SOURCE EXTRACT =>
┄┄┄┄┄┄┄┄┄┄

In the evening, they will take the Oath of Office and the plebes' family members will say goodbye. They won't see them again until Plebe Parents Weekend in August.

In July 1976, class of 1980 had 55 female plebes, who were the first group of women to be enrolled at the academy. The 2020 class includes 331 women, 19 of which are daughters of academy alumni.

As Marlee Lane of Milwaukee stood in line with the other freshmen Thursday morning, she couldn't help being nervous. Being in the academy, she said, was something she has worked toward since she was a little girl.

Lane's brother serves in the Coast Guard and her three of grandparents also served in the military. Seeing their act of service, she said, inspired her to apply to the academy. Being in the military felt natural.

"Serving my country, to me, means giving up what I have for others," she said.

She was, however, nervous about all those push-ups.

Lindsay Arvin of Memphis also planned on joining the military at a young age. She chose the academy because of its structure and high level of education.

"It's an honor to just be here," she said.

┄┄┄┄┄┄┄┄┄┄

DIRECTIONS FOR THIS TASK => According to the article on the academy's new plebes, how many women does the 2020 class include?

┄┄┄┄┄┄┄┄┄┄

{"compound": "AlAs0.6875P0.3125/Zn0.875Mg0.125S0.5Se0.5 on Si(001)", "method": "ML-HSE06 + SOC", "remark": "this method failed a lab check", "hole barrier from the first layer into the second [eV]": 0.76}
{"compound": "tetragonal MnS", "space_group": "P4_2/mmc, no. 131", "method": "ML-DFT (r2SCAN)", "electronic permittivity by r2SCAN": 5.55}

Estimates from a network trained on simulations for known or invented materials (not first-principles results):

crystal & method & remark & predicted band gap energy by the Tauc method [eV] \\
\hline
a-Hf0.58Zn0.17Ti0.14La0.11O1.77 & ML-r2SCAN with HSE06's shift & a learned potential made the glass; this method failed a lab check & 4.43 \\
Estimates, from a fitted model

# ML-estimated direct gap [eV]; ML-estimated Young's modulus [GPa]; ML-estimated thermal conductivity [W/(cm K)]
PrN0.75As0.25 = 0.62 150 0.0268
AlN2SeS2F5 = 4.59 23 0.0162
TiNF (titanium nitride fluoride) = 2.66 200 0.073
Ta0.51Hf0.5N0.49O1.5 = 2.78 280 0.0341
KHoGe3S5 = 2.17 47 0.0106
LaCu3S3 = 1.83 80 0.0093
BaBeH4 = 4.42 54 0.0407
CuZn2AlTe4 = 2.09 62 0.0414
Ca6Mn2Sb7 = 0.73 60 0.0182
SrCsPS4 = 3.88 28 0.0090
monoclinic Ta0.55Hf0.5N0.45O1.5 (P2_1/c, No. 14) = 2.46 300 0.0407
Co(SiSb)3 = 0.78 130 0.0470
FeAg2GeO4 = 1.61 58 0.0144
Al1.02In1.96Ga1.02Sb0.24P3.76 = 2.11 100 0.069
GeS0.9Se0.1 = 1.57 52 0.0146
Al2Tl2Te3Se = 1.24 36 0.00497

┄┄┄┄┄┄┄┄┄┄

SOLVED EXERCISE => The 2020 class includes 331 women.